The report will likely be structured similarly to the paper PJM released following the 2014 polar vortex, with chapters on generation performance and gas availability, load forecasting, timing and criteria for emergency procedures, Capacity Performance, dispatch, and the cost offer verification process.

In the meantime, Keech said PJM plans to provide lessons learned from the storm during stakeholder meetings in mid-May, focusing on the capacity market to inform changes being considered through the Critical Issues Fast Path (CIFP) process. He said many of the major items that will likely be presented have already been under stakeholder discussion even before the December storm. (See PJM Board Initiates Fast-track Process to Address Reliability.)

“We’ve been working on many of the issues you will see already for the past year,” he said.

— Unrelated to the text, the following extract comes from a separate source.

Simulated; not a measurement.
{"formula": "YSc2N3", "space_group": "Immm", "property": "shifts of the vibrations at Γ with pressure", "method": {"name": "harmonic modes at Γ, from force constants by perturbation theory in r²SCAN, in cells with 2% less and more volume, with the shape and atoms relaxed", "program": "The DFT code, with our own scripts for the modes and their slopes", "known_error": "In our tests on 14 insulators without moments, half of 62 measured slopes, all under 10 cm⁻¹ per GPa, were met within 0.4, and nine in ten within 1.1."}, "notes": ["A Grüneisen parameter is −d ln ν/d ln V, and a slope is that times the frequency over the bulk modulus, both at zero pressure and 0 K.", "In our tests, two codes' Grüneisen parameters differed by up to 0.15 for lines above 170 cm⁻¹, and mostly by up to 0.4 for those from 90 to 150, and none under 90 was compared. For a line near 90 cm⁻¹ that pressure softens fast, they were −5.9 and −4.4.", "Polar modes are taken at their transverse frequencies."], "caution": "The crystal's structure or ground state is in some doubt; see the notes after the results.", "values": {"highest_mode_slope_cm-1_per_GPa": 3.4, "highest_mode_gruneisen_parameter": 1.2, "least_gruneisen_parameter_of_modes_from_50_cm-1": 0.71, "modes": [{"frequency_cm-1": 147, "symmetry": "B3u", "allowed_in": "infrared", "gruneisen_parameter": 8.0, "slope_cm-1_per_GPa": 6.1, "kinetic_energy_and_motion": "N 72%, Sc 28%; stretches Sc–N"}, {"frequency_cm-1": 166, "symmetry": "B2u", "allowed_in": "infrared", "gruneisen_parameter": 6.5, "slope_cm-1_per_GPa": 5.6, "kinetic_energy_and_motion": "N 72%, Sc 28%; stretches Sc–N"}, {"frequency_cm-1": 196, "symmetry": "B3u", "allowed_in": "infrared", "gruneisen_parameter": 1.28, "slope_cm-1_per_GPa": 1.3, "kinetic_energy_and_motion": "Y 59%, Sc 25%, N 16%"}, {"frequency_cm-1": 205, "symmetry": "B2g", "allowed_in": "Raman", "gruneisen_parameter": 3.05, "slope_cm-1_per_GPa": 3.2, "kinetic_energy_and_motion": "Sc 99%"}, {"frequency_cm-1": 226, "symmetry": "B1u", "allowed_in": "infrared", "gruneisen_parameter": 3.31, "slope_cm-1_per_GPa": 3.9, "kinetic_energy_and_motion": "N 80%, Y 17%; stretches Sc–N"}, {"frequency_cm-1": 234, "symmetry": "B3g", "allowed_in": "Raman", "gruneisen_parameter": 3.97, "slope_cm-1_per_GPa": 4.8, "kinetic_energy_and_motion": "Sc 87%; stretches Sc–N"}, {"frequency_cm-1": 272, "symmetry": "B2u", "allowed_in": "infrared", "gruneisen_parameter": 1.18, "slope_cm-1_per_GPa": 1.7, "kinetic_energy_and_motion": "Y 59%, Sc 30%"}, {"frequency_cm-1": 308, "symmetry": "B1u", "allowed_in": "infrared", "gruneisen_parameter": 1.61, "slope_cm-1_per_GPa": 2.6, "kinetic_energy_and_motion": "Sc 54%, Y 43%"}, {"frequency_cm-1": 351, "symmetry": "Ag", "allowed_in": "Raman", "gruneisen_parameter": 1.41, "slope_cm-1_per_GPa": 2.5, "kinetic_energy_and_motion": "Sc 100%"}, {"frequency_cm-1": 402, "symmetry": "B3u", "allowed_in": "infrared", "gruneisen_parameter": 1.69, "slope_cm-1_per_GPa": 3.5, "kinetic_energy_and_motion": "N 93%; stretches Sc–N and Y–N"}, {"frequency_cm-1": 453, "symmetry": "B2g", "allowed_in": "Raman", "gruneisen_parameter": 1.48, "slope_cm-1_per_GPa": 3.5, "kinetic_energy_and_motion": "N 99%; stretches Y–N and Sc–N"}, {"frequency_cm-1": 457, "symmetry": "B3g", "allowed_in": "Raman", "gruneisen_parameter": 0.71, "slope_cm-1_per_GPa": 1.7, "kinetic_energy_and_motion": "N 87%"}, {"frequency_cm-1": 510, "symmetry": "B2u", "allowed_in": "infrared", "gruneisen_parameter": 1.44, "slope_cm-1_per_GPa": 3.8, "kinetic_energy_and_motion": "N 97%; stretches Y–N"}, {"frequency_cm-1": 538, "symmetry": "B1u", "allowed_in": "infrared", "gruneisen_parameter": 1.16, "slope_cm-1_per_GPa": 3.2, "kinetic_energy_and_motion": "N 98%; stretches Sc–N"}, {"frequency_cm-1": 557, "symmetry": "Ag", "allowed_in": "Raman", "gruneisen_parameter": 1.2, "slope_cm-1_per_GPa": 3.4, "kinetic_energy_and_motion": "N 100%; stretches Y–N and Sc–N"}], "bulk_modulus_GPa": 194, "percent_change_of_axes_for_1_percent_of_volume": {"a": 0.33, "b": 0.34, "c": 0.33}}, "structure": {"cell": {"a": 3.27, "b": 4.663, "c": 9.843}, "sites": [["Y", "2a", 0, 0, 0], ["Sc", "4i", 0, 0, 0.3315], ["N", "2d", 0.5, 0, 0.5], ["N", "4j", 0.5, 0, 0.1762]], "relaxed_in": "r²SCAN", "starting_structure": "a calculated one from the Alexandria database"}, "ground_state": {"method": "r²SCAN", "program": "dft", "energy_above_hull_meV_per_atom": 62, "magnetic_order": "none"}, "notes_on_the_results": {"notes": ["A separate calculation of its harmonic spectrum, by frozen waves, found no imaginary mode at its own wavevectors.", "The remaining notes are on the crystal's structure and ground state.", "In r²SCAN, a gap as narrow as this crystal's is often half the real one, or less."]}, "run_times": {"this_property": ["r²SCAN relaxation in a fixed cell, 6 runs (6 atoms, 480 k-points): from 9 s (1 step) to 21 s (2 steps) on 4 vCPUs (AMD EPYC), summing to 86 s.", "r²SCAN DFPT Γ-point phonons with their ground state, 3 runs (6 atoms, 320 k-points): 9 to 20 s each on 16 vCPUs (Intel Xeon), summing to 43 s.", "Together these used 17 vCPU-minutes."]}}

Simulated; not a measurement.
{"formula": "CaSnF6", "space_group": "Fm-3m", "property": "Seebeck coefficient against doping and temperature", "of": {"carriers": "holes"}, "method": {"name": "Boltzmann equation at a constant relaxation time, on HSE06's bands with spin–orbit coupling, as our own script fitted them to its levels and r²SCAN's", "program": "The DFT code and BoltzTraP2 26.3.1"}, "notes": ["BoltzTraP2 interpolated the bands from 30 k-points that symmetry leaves distinct, and misses further points near the edges by about 1 meV.", "Each mass is that of one parabolic band with as many holes and the same conductivity or Seebeck coefficient.", "While one sign of carrier conducts, the coefficient depends on how the relaxation time changes with energy, and not on its length. The second set of values has scattering in proportion to the density of states, which in doped crystals missed measurements by more, nearly always falling short, and sometimes had the wrong sign.", "Doping only moves the Fermi level in the static crystal's bands, which is crude at 10²¹ per cm³. Phonon drag and polarons are left out, and whether the crystal can be so doped or so heated isn't calculated.", "The remaining notes are on the crystal's structure and ground state.", "The gap of a halide in r²SCAN is typically 25 to 35% too narrow, by our tests."], "caution": "Some of these results are doubtful; see the notes after them.", "structure": {"cell": {"a": 8.427}, "sites": [["Ca", "4a", 0, 0, 0], ["Sn", "4b", 0.5, 0.5, 0.5], ["F", "24e", 0.2664, 0, 0]], "relaxed_in": "r²SCAN", "starting_structure": "a calculated one from the Materials Project"}, "values": {"net_doping_per_cm3": [1e+18, 1e+19, 1e+20, 1e+21], "seebeck_coefficient_microvolt_per_K": {"300 K": [830, 632, 433, 234], "600 K": [876, 678, 480, 280], "900 K": [903, 705, 506, 308]}, "seebeck_coefficient_with_scattering_by_density_of_states_microvolt_per_K": {"300 K": [808, 610, 412, 217], "600 K": [868, 670, 471, 273], "900 K": [907, 708, 510, 312]}, "conductivity_over_relaxation_time_1e18_per_ohm_m_s": {"300 K": [0.005, 0.05, 0.5, 4.9], "600 K": [0.004, 0.04, 0.4, 3.9], "900 K": [0.0032, 0.032, 0.32, 3.2]}, "fermi_level_below_the_valence_band_top_eV": {"300 K": [-0.19, -0.13, -0.07, -0.01], "600 K": [-0.43, -0.31, -0.19, -0.07], "900 K": [-0.69, -0.51, -0.33, -0.15]}, "conductivity_mass_in_electron_masses": {"300 K": [5.6, 5.6, 5.6, 5.7], "600 K": [7.1, 7.1, 7.1, 7.3], "900 K": [8.7, 8.7, 8.7, 8.9]}, "seebeck_mass_in_electron_masses": {"300 K": [14, 14, 13, 13], "600 K": [9.7, 9.7, 9.7, 9.4], "900 K": [8.0, 8.0, 7.9, 7.8]}, "highest_power_factor_over_relaxation_time_1e10_W_per_m_K2_s": {"300 K": 27, "600 K": 31, "900 K": 30}, "doping_at_that_power_factor_per_cm3": {"300 K": 1e+21, "600 K": 1e+21, "900 K": 1e+21}, "seebeck_coefficient_at_that_power_factor_microvolt_per_K": {"300 K": 234, "600 K": 280, "900 K": 308}, "gap_of_these_bands_eV": 8.08}, "ground_state": {"method": "r²SCAN", "program": "dft", "energy_above_hull_meV_per_atom": 0, "magnetic_order": "none"}, "notes_on_the_results": {"notes": ["The holes are so heavy that they may hop rather than move in bands, which the calculation assumes.", "The bands are r²SCAN's, corrected by a fit to HSE06's own levels at 37 k-points. Near the edges the fit misses a point that is left out of it by about 2 meV, on average.", "The bands have a gap of 8.08 eV, against a gap of 6.66 eV in r²SCAN with spin–orbit coupling.", "Within 0.3 eV of their top, the valence bands have maxima at Γ (one valley, shared by 2 bands) and at Γ (one valley, 0.03 eV lower).", "The highest power factor is sought among the dopings of 10¹⁷ to 10²¹ per cm³ that give the coefficient the carriers' own sign, and leave the Fermi level within 0.5 eV of the gap. At 300, 600 and 900 K it is still rising at one of those limits."], "on_the_method": {"known_error": "In our only tests with gaps over 1 eV in r²SCAN, on three oxides and TiCoSb, whose gaps reach 2.2 eV, it fell short of all 14 measured coefficients, typically by a third."}}, "run_times": {"this_property": ["r²SCAN+SOC single point with band energies, 2 runs (8 atoms, 4×4×4 k-mesh): 10 s (bands at 8 k-points) and 16 s (bands at 20 k-points) on 4 vCPUs (AMD EPYC).", "r²SCAN+SOC single point with band energies (8 atoms, 4×4×4 k-mesh, bands at 38 k-points): 9 s on 16 vCPUs (AMD EPYC).", "Gaussian-process model of a hybrid's correction to the bands, 3 runs: 1 to 2 s each on 4 vCPUs (Intel Xeon), summing to 5 s.", "HSE06+SOC single point with band energies, 2 runs (8 atoms, 4×4×4 k-mesh, light settings): 74 s (bands at 11 k-points) and 96 s (bands at 18 k-points) on 16 vCPUs (AMD EPYC).", "BoltzTraP2, band interpolation and Boltzmann transport (8 atoms, 14 bands, 30 irreducible k-points): 12 s on 4 vCPUs (Intel Xeon).", "BoltzTraP2, band interpolation and search for valleys (8 atoms, 14 bands, 30 irreducible k-points): 2 s on 4 vCPUs (Intel Xeon).", "Together these used 51 vCPU-minutes."]}}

Stakeholders Support New Default CONE and ACR Values

Both the MRC and Members Committee supported the proposed default cost of new entry (CONE) and avoidable-cost rate (ACR) through advisory votes. The changes are now set to be filed with FERC, with the goal of being in place for the 2026/27 delivery year. PJM elected for a same-day vote for the MRC and MC to give the Board of Managers more time to review the information before the filing. (See “Updated Default CONE and ACR Figures,” PJM MRC/MC Briefs: Feb. 23, 2023.)

The gross CONE values for all resource types, except storage, would increase, which PJM’s Skyler Marzewski said is largely because of changes to investment tax credits under the Inflation Reduction Act. The CONE changes also include new reference resources for combined cycle and onshore wind resources.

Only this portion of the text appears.